I have lived on Majura Avenue for over 30 years. Many Majura Avenue dwellers are now being hounded by the traffic authorities to stop parking on their own nature strips.
This is a long standing problem which has now been exacerbated by: the increasing and inappropriate use of Majura Avenue as an arterial road; the development of single-bedroom units with inadequate provision for parking for guests, delivery vehicles, etc; and a lack of flexibility in the rules for the use of nature strips.

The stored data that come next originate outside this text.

Machine-learning estimates, not calculations

Calculations on Sn(100) on top of O-terminated PtCoO2(0001) with ML-estimated r²SCAN+rVV10 (remark: this method has passed no lab check, and failed one on pairs that react) yield a work of separation of 2.5 J/m².
With ML-estimated r²SCAN+rVV10, we obtain for P4/nmm LaCuOSe(102) on F-43m CuI(110) a work of separation of 0.6 J/m².
With ML-estimated r²SCAN+rVV10, we obtain for cubic Ca(111)/fcc Rh(110) a work of separation of 3.4 J/m².
Calculations on rhombohedral KErS2(10-14)/cubic CsPbCl3(110) with ML-estimated r²SCAN+rVV10 yield a work of separation of 0.4 J/m².
With ML-estimated r²SCAN+rVV10, we obtain for orthorhombic BaPd(010)/hexagonal Tb(10-10) a work of separation of 1.2 J/m².
With ML-estimated r²SCAN+rVV10, we obtain for cubic AgSbF6(110)/orthorhombic CaBr2(110) a work of separation of 0.5 J/m².
Calculations on MoSi2-type TaNi2(110)/α-Ti3AlC2(0001) with ML-estimated r²SCAN+rVV10 yield a work of separation of 4.6 J/m².
Calculations on fcc Pb(110)/tetragonal Y2BiO2(103) with ML-estimated r²SCAN+rVV10 yield a work of separation of 0.7 J/m².
With ML-estimated r²SCAN+rVV10, we obtain for orthorhombic YGe(010)/TaN(11-20) [P-6m2] a work of separation of 3 J/m².
With ML-estimated r²SCAN+rVV10, we obtain for bcc Mo(100)/hexagonal BeO(11-20) (remark: this method failed a lab check: work of separation) a work of separation of 2 J/m².
Calculations on Pmn21 AgCu2PS4(010) on I4/mcm RbN3(100) with ML-estimated r²SCAN+rVV10 yield a work of separation of 0.4 J/m².
Calculations on R-3m As(0001) on I4/mcm BaTe2(112) with ML-estimated r²SCAN+rVV10 (remark: this method failed a lab check: work of separation) yield a work of separation of 0.4 J/m².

To set the scene, the nature strips along Majura Avenue are between six and eight metres wide. Although there are signs prohibiting stopping northbound along Majura Avenue between Wakefield Avenue and the first bus stop, there are none prohibiting parking between that bus stop and Cowper Street. Residents are therefore quite entitled to park on the roadway, restricting Majura Avenue to one-lane northbound – I would imagine that the evening peak hour traffic would be backed up along Limestone Avenue to the Australian War Memorial!
In 2004, when I was warned against leaving my car on the nature strip outside my house, I responded in writing, asking what the difference is between my getting approval to construct a semi-permanent garden on my nature strip and my (or others) occasionally parking there? I also asked whether the ACT Road Transport Authority, as it then was, would prefer me to park on the roadway? I also pointed out that eliminating residents’ current right to park on the roadway should also involve a reduction in our rates to reflect the loss of a current amenity.

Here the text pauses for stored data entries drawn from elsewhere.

Estimates for ideal, clean interfaces

Fm-3m Co(110) with a Pm-3m CuAu3(100) overlayer; estimated r2SCAN+rVV10; work of separation: 3.6 J/m²
Pnma MoO3(100) with a Fm-3m NdSe(100) overlayer; estimated r2SCAN+rVV10 (remark: this method failed a lab check: work of separation); work of separation: 1.7 J/m²
Pm-3m NbO(100) with an I41/amd Zr9S2(001) overlayer; estimated r2SCAN+rVV10; work of separation: 3.7 J/m²
P6/mmm YGa2(0001) with an Ibam V6Si5(011) overlayer; estimated r2SCAN+rVV10; work of separation: 2.6 J/m²
P63/mmc SrAgP(10-10) with a Pm-3m FeRh(110) overlayer; estimated r2SCAN+rVV10 (remark: this method failed a lab check: work of separation); work of separation: 1.7 J/m²
I-42d CuGaS2(101) with a Fm-3m Co(111) overlayer; estimated r2SCAN+rVV10 (remark: this method failed a lab check: work of separation); work of separation: 2 J/m²
P-6m2 TaN(11-20) on Pm-3m YZn(110); estimated r2SCAN+rVV10; work of separation: 4 J/m²
R-3c InF3(10-14) with a Fm-3m KI(100) overlayer; estimated r2SCAN+rVV10; work of separation: 0.7 J/m²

The result was a vacuous letter from the traffic authorities about creating gardens on nature strips, and the complete cessation of further action to implement any ban on parking on nature strips along Majura Avenue.
There was a subsequent attempt a couple of years ago to warn me about parking outside my home; when I contacted the traffic authorities to ask if the policy had changed, I was assured that my notice was a mistake and that they had been targetting the next door house. (Hardly good policy implementation but good enough for my personal purposes!)
Now, with the building of units along Majura Avenue, it has all started again. Not only residents but their guests, delivery vehicles and tradespeople are presumably required to park on the roadway.
One hopes we can line up one of the Opposition MLAs so that if the traffic authorities attempt to gazette a parking ban and erect No Parking signs, a motion of disallowance of the legislative instrument can be lodged immediately, to allow time for yet another inquiry into the chaos that passes for urban planning in North Canberra.